San Antonio Express-News (Sunday)
Water-recycling boom in the Permian
New laws could pump billions into rapidly growing industry
Whether by pipeline tanker, truck or hose, more water is moving around the arid Permian Basin than crude oil at any given moment.
Water has become the lifeblood of the modern energy industry, with hydraulic fracturing using a high-pressured slurry of water, sand and chemicals to unlock oil and gas from shale formations in Texas and across the country. In the arid Permian Basin, the nation’s
most productive oil field, drilling and fracking operations consume more than 195 million gallons of water per day — enough water to fill nearly 300 Olympicsize swimming pools.
This has made water and water management in the Permian a big business that’s only expected to get bigger, following the recent enactment of three laws in Texas and New Mexico, the two states encompassing the sprawling oil basin. The laws, which essentially clarify water rights issues and encourage the reuse of water, could pump billions more dollars of investment into the region’s rapidly growing water-recycling industry.

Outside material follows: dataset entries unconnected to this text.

Computed values

At the vdW-DF level, a two-dimensional structure of MnBi2Te4 shows a largest on-site spin moment of 4.427 μB.
According to DFT-HSE06, Si4C3Ge (space group P63mc) (-1.5% uniaxial strain along [0001]) has a computed bandgap energy of 0.5 eV.
According to DFT-PBEsol, CaTi2S4 (space group P2/m) has an electronic DOS in a window of about ±0.2 eV centered on the Fermi energy of 0.613 states/eV per atom.
At the PBEsol+D3 level, CaCd2As2 (space group P-3m1) (biaxially strained by -1.5% in the (0001) plane, cell otherwise fixed) shows a reciprocal of the direction-averaged inverse hole effective mass of 0.102 m_0, a strain energy per atom of 5.243 meV/atom and an average in-plane normal stress (+ tensile, − compressive) of -2.576 GPa.
According to DFT-PBEsol, orthorhombic PtSi (space group Pnma) (+2% uniaxial strain along [100], other dimensions held) has an electronic DOS in a window of about ±0.2 eV centered on the Fermi energy of 0.241 states/eV per atom, a strain energy per atom of 5.301 meV/atom and a uniaxial stress (+ tensile, − compressive) of 5.447 GPa.
At the rev-vdW-DF2 level, FeB-type HfSi ([100] axis strained uniaxially by +1%) shows an electronic DOS in a window of about ±0.2 eV centered on the Fermi energy of 0.215 states/eV per atom, a strain energy per atom of 0.913 meV/atom and a uniaxial stress (+ tensile, − compressive) of 1.754 GPa.
At the SevenNet-l3i5 (machine-learned potential) level, Pd2AuHg (space group Fm-3m) shows a lowest ω_opt(Γ) (< 0 if imaginary) of 92.27 1/cm.
At the DFT-PBEsol level, kesterite-type Cu2ZnGeSe4 shows a lattice parameter along the a axis of 5.572 Å, a unit-cell parameter c of 11.08 Å, a density of 5.611 g/cc, an average nearest-neighbour interatomic distance of 2.392 Å, a shortest Se–neighbor distance in the first coordination shell of 2.376 Å and a distance from selenium to the furthest atom in its first coordination sphere of 2.438 Å. Experimentally, it has a = 5.61 Å (X-ray diffraction). Experimentally, Cu2ZnGeSe4 (tetragonal) has a density of 5.5 g/cm³.
According to DFT-PBE, CuAu-ordered InGaSb2 (space group P-4m2) (-4.5% biaxial strain parallel to (110)) has a strain energy per atom of 29.52 meV/atom and an average in-plane normal stress (+ tensile, − compressive) of -3.337 GPa.
At the GW (G0W0 from PBE) level, Al4AsP3 (space group P-43m) (+0.75% biaxial strain parallel to (111)) shows a computed bandgap energy of 1.9 eV.
At the DFT-PBEsol level, Fe4PtNi5 (space group P2/m) (-3% biaxial strain parallel to (100)) shows a net spin moment of 1.4 μ_B/atom.
At the DFT-PBE level, TiTaAlC (space group P-6m2) shows a cell volume per atom of 14 Å3/atom.
According to DFT (LDA), a two-dimensional structure of In3GaTe2Se2 (in-plane uniaxial ε = +2%, ⊥ shortest lattice translation) (remark: doubtful) has an electron affinity χ of 4.6 eV.
According to DFT-r2SCAN, SrScCu10 (space group P6/mmm) (at 8 GPa) has an electronic DOS in a window of about ±0.4 eV centered on the Fermi energy of 0.447 states/eV per atom.
According to MACE-MPA-0 (machine-learned potential), TiP-type HfP (space group P63/mmc) (remark: without LO-TO splitting) has a highest-frequency Γ mode without LO–TO splitting of 353 1/cm.
At the DFT-PBEsol level, Hg4SeTe2S (space group Aem2) shows a density of 7.894 g/cc, an average nearest-neighbour interatomic distance of 2.648 Å, a lattice parameter along the a axis of 8.875 Å, a unit-cell parameter b of 8.851 Å and a unit-cell parameter c of 12.52 Å.
According to PBEsol0, Ba2LaNbO6 (space group C2/m) has a computed bandgap energy of 5.3 eV.
According to DFT (LDA), TlGaS2 (space group I4/mcm) has a m_e* of 0.30 m_0.
According to DFT-r2SCAN, BaCaMg4P4 (space group P2/m) (+3% biaxial strain in the (100) plane) has a m_e* of 0.38 m_0.
At the GLLB-SC level, Ga3AlP4 (space group Pmm2) (+2.25% shear strain between [100] and [010]) shows a computed bandgap energy of 2.4 eV.
At the SevenNet-l3i5 (machine-learned potential) level, CsCl-type CaHg shows a cell volume per atom of 28 Å3/atom.
At the PBE+SOC level, CaAgGaSb2 (space group P3m1) (+1% biaxial strain in the (10-10) plane) shows a computed bandgap energy of 0.0 eV.
At the TPSS level, Ta2NbVO10 (space group Pm) (remark: doubtful: it includes the strain energy of another functional's geometry) shows a formation energy of -2.6 eV per atom.
At the DFT-PBE level, BaHfNCl (space group R3m) shows a cell volume per atom of 20 Å3/atom.
At the MACE-MPA-0 (machine-learned potential) level, InPS4 (space group I-4) ([100] axis strained uniaxially by +3%) shows a strain energy per atom of 1.466 meV/atom and a uniaxial stress (+ tensile, − compressive) of 0.606 GPa.
According to SevenNet-0 (machine-learned potential), Co3Fe (space group P-6m2) has a cell volume per atom of 10 Å3/atom.
At the HSE06@PBE level, a two-dimensional structure of HfPtSSe3 shows a computed bandgap energy of 1.2 eV.
At the DFT-PBE level, Ca2ZrTiO6 (space group Fm-3m) shows a cell volume per atom of 13 Å3/atom.
At the WC level, a two-dimensional structure of PbHgBr4 shows an ionization potential of 6.8 eV.
According to WC, Ta4InTe4Se4 (space group F-43m) (remark: doubtful: the average over energy may be far from the value at the Fermi level itself, and can even change the other way) has an electronic DOS in a window of about ±0.4 eV centered on the Fermi energy of 0.604 states/eV per atom.
According to r2SCAN+rVV10, beta-FeSe (space group P4/nmm) (remark: doubtful: the cells may be in different spin or electronic states, so their differences needn't come from the stated change) has a B_0 of 44 GPa. In the lab, FeSe (P4/nmm) shows a bulk modulus of 30 GPa (tetragonal, high-pressure X-ray diffraction).
At the AM05 level, Ir2PtNiSi4 (space group Pm) (-3% biaxial strain parallel to (100)) shows a computed bandgap energy of 0.0 eV.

At least a dozen water-recycling companies operate in the Permian Basin, according to the Houston research firm Simmons Energy, and they are attracting increasing interest from private equity firms and other investors. In December, Houston oil field water company WaterBridge Resources secured up to $800 million in private equity money to add more water pipelines and disposal facilities.
So far this year, companies have made more than $2.5 billion of water-related mergers, acquisitions, private equity investments and other deals in the oil field, according to the global energy research firm Wood Mackenzie.